Decide whether each statement agrees with the text below on task-load, answering yes or no and quoting the deciding words. 1. The protocol was approved under the code 779/CEIH/2019. 2. Task combinations 2 and 3 carry the same task-load because both include 2 tasks. 3. In Condition 2, the change from the first interval to the second was abrupt.

===== Extracted text

This study was carried out in accordance with the recommendations of the local ethical guidelines of the committee of the University of Granada institution: Comité de Ética de Investigación Humana. The protocol was approved by the Comité de Ética de Investigación Humana under the code: 779/CEIH/2019. All subjects gave written informed consent in accordance with the Declaration of Helsinki.

3.4 Variables

Independent Variables - We manipulated 2 independent variables:

  1. 1.

    Task-load change: this variable describes how task demand changes over time. Experimental conditions followed an increasing task demand pattern with a variable rate of change over time.

  2. 2.

    Task-load rate of change peak point: this variable describes when the participants experienced the most abrupt change in task demands.

First, we manipulated task-load by modifying the number and the combination of MATB-II active tasks that participants had to perform over time. We created six combination of tasks. Each combination of task made up a condition of increasing difficulty. Table 2 reports the task combinations considered. Task-load increases as the number of active task increases, but also as the relative difficulty of active tasks increases as well. Therefore, since task-load in each individual task was different, the overall task-load in each task combination allowed us to manipulate the task-load change peak point during the experimental session. For example, task combinations 2 and 3 both include 2 tasks, but task-load is higher in task combination 3 as the RESMAN task is more difficult than SYSMON task. Similarly, this is also true for task combinations 4 and 5 (both includes three tasks but task combination 5 is more difficult because it included the RESMAN tasks instead of the COMM task).

Table 2. Possible Sets of Task Combinations.

Then, to increase the task-load along the four intervals of five minutes during the experimental session, we created three experimental conditions each one corresponding to a different choice for the temporary moment in which the magnitude of task-load changes reaching its highest relative peak over time:

  • in combination (1) the steepest change in task load is given during early stages of the overall task-load condition

  • in combination (2) the steepest change in task load is given during medium stages of the overall task-load condition

  • in combination (3) the steepest change in task load is given during the later stages of the overall task-load condition.

The three experimental conditions were:

  1. 1.

    Condition 1: Highest rate of change during early stages of overall task load. Task-load increased every 5 min, with a variable rate of change. Participants had to perform the following task combination: 1, 3, 5, and 6. The initial task-load in the first interval (task combination 1) was followed by an abrupt increase in the second interval (task combination 3) and from there, there was a decrease in the rate of change from task combination 3 moving unto 5 and then 6.

  2. 2.

    Condition 2: Highest rate of change during medium stages of overall task load. Task-load increased every 5 min, with a variable rate of change. Participants had to perform the following task combination: 1, 2, 5, and 6. The initial task-load of the first interval (task set 1) is followed by a slight task-load increase in the second interval (task set 2), then we find an abrupt increase in task-load rate of change where the participants were moved to task combination 5 and finally a slight decrease in the rate of change for task combination 6.

==========
===== Given information

First-principles data

When Al2Sn3N4 [P3m1] is calculated with r2SCAN+rVV10 (remark: the magnetic order is undecided), the net magnetization is 0.0 μB per atom. When Li4FeNbSi2O9(O2) [Pm] is calculated with r2SCAN, the theoretical VBM–CBM gap is 1.8 eV. We ran r2SCAN+rVV10 on GeV2S5 [P-1] and found that its theoretical VBM–CBM gap is 0.0 eV. When LiCo4Mn5Si10N20 [I-4] is calculated with r2SCAN, the ρ is 4.37 g/cm³, the formation energy with respect to competing phases is 38 meV atom⁻¹, the cohesive energy is 5.39 eV per atom and the total density of states (TDOS) at E_F is 0.25 per eV per atom. When KAlTe2 [I-42d] is calculated with r2SCAN, the volume per atom is 36 Å³ per atom. When HfZr3W2Re6 [P3m1] is calculated with r2SCAN, the shear modulus is 70 GPa and the Young's modulus (Y) is 192 GPa. When SnIrO4 [Cmmm] is calculated with r2SCAN (remark: the magnetic order is undecided), the largest site-resolved magnetic moment is 0.42 μB, the net magnetization is 0.00 T, the absolute spin polarisation at the Fermi level is 0.00 % and the energy gain of the FM state over the most stable alternative spin configuration is -6 meV per magnetic atom. When ScTiMn3Ge [P63mc] (j: 0.88, double counting: fixed, bands: pbesol, kelvin: 600) is calculated with PBEsol+DMFT at 600 K with J = 0.88 eV and a fixed double counting, paramagnetic, the PM-state E_gap (DMFT) is 0.0 eV, the DMFT mass renormalization is 1.86, the DMFT electronic specific heat coefficient per formula unit is 21.9 mJ/(mol K²), the maximum persistent local magnetic moment along one axis in the paramagnetic state (DMFT) is 0.83 μB and the largest instantaneous local magnetic moment along one axis from DMFT is 2.25 μB. When Ag2Bi2O3 [Pm] is calculated with r2SCAN+rVV10, the formation energy from the elements is -0.9 eV per atom. We ran r2SCAN on the (011) surface of Co5Ga6 [Immm] and found that its γ_surf is 1.7 J m⁻². When Nb3Pd4C3 [I4/mmm] is calculated with r2SCAN, the ρ is 9.11 g/cm³, the formation energy with respect to competing phases is 213 meV atom⁻¹, the cohesive energy is 6.10 eV per atom and the total density of states (TDOS) at E_F is 0.42 per eV per atom. When Sr3IrO5 [Pcca] is calculated with r2SCAN, the formation energy from the elements is -2.4 eV per atom. When Au2IrWSe6 [P1] is calculated with r2SCAN+rVV10, the ρ is 8.77 g/cm³, the formation energy with respect to competing phases is 143 meV atom⁻¹, the cohesive energy is 4.20 eV per atom and the total density of states (TDOS) at E_F is 0.30 per eV per atom. We ran r2SCAN on Sr2LaScO5 [P212121] and found that its formation energy from the elements is -3.4 eV per atom. When Fe2Pd3CuAl6 [P-3m1] is calculated with r2SCAN, the formation energy with respect to competing phases is 41 meV atom⁻¹ and the total density of states (TDOS) at E_F is 0.36 per eV per atom. When NaBO2 [R-3c] is calculated with r2SCAN, the volume per atom is 11 Å³ per atom. As measured, NaBO2 (R-3c) has a volume of 11.08 Å³/atom (diffraction).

==========

→ **Written solution**:
1. Yes: "The protocol was approved by the Comité de Ética de Investigación Humana under the code: 779/CEIH/2019."
2. No: "task-load is higher in task combination 3 as the RESMAN task is more difficult than SYSMON task"
3. No: "The initial task-load of the first interval (task set 1) is followed by a slight task-load increase in the second interval (task set 2)"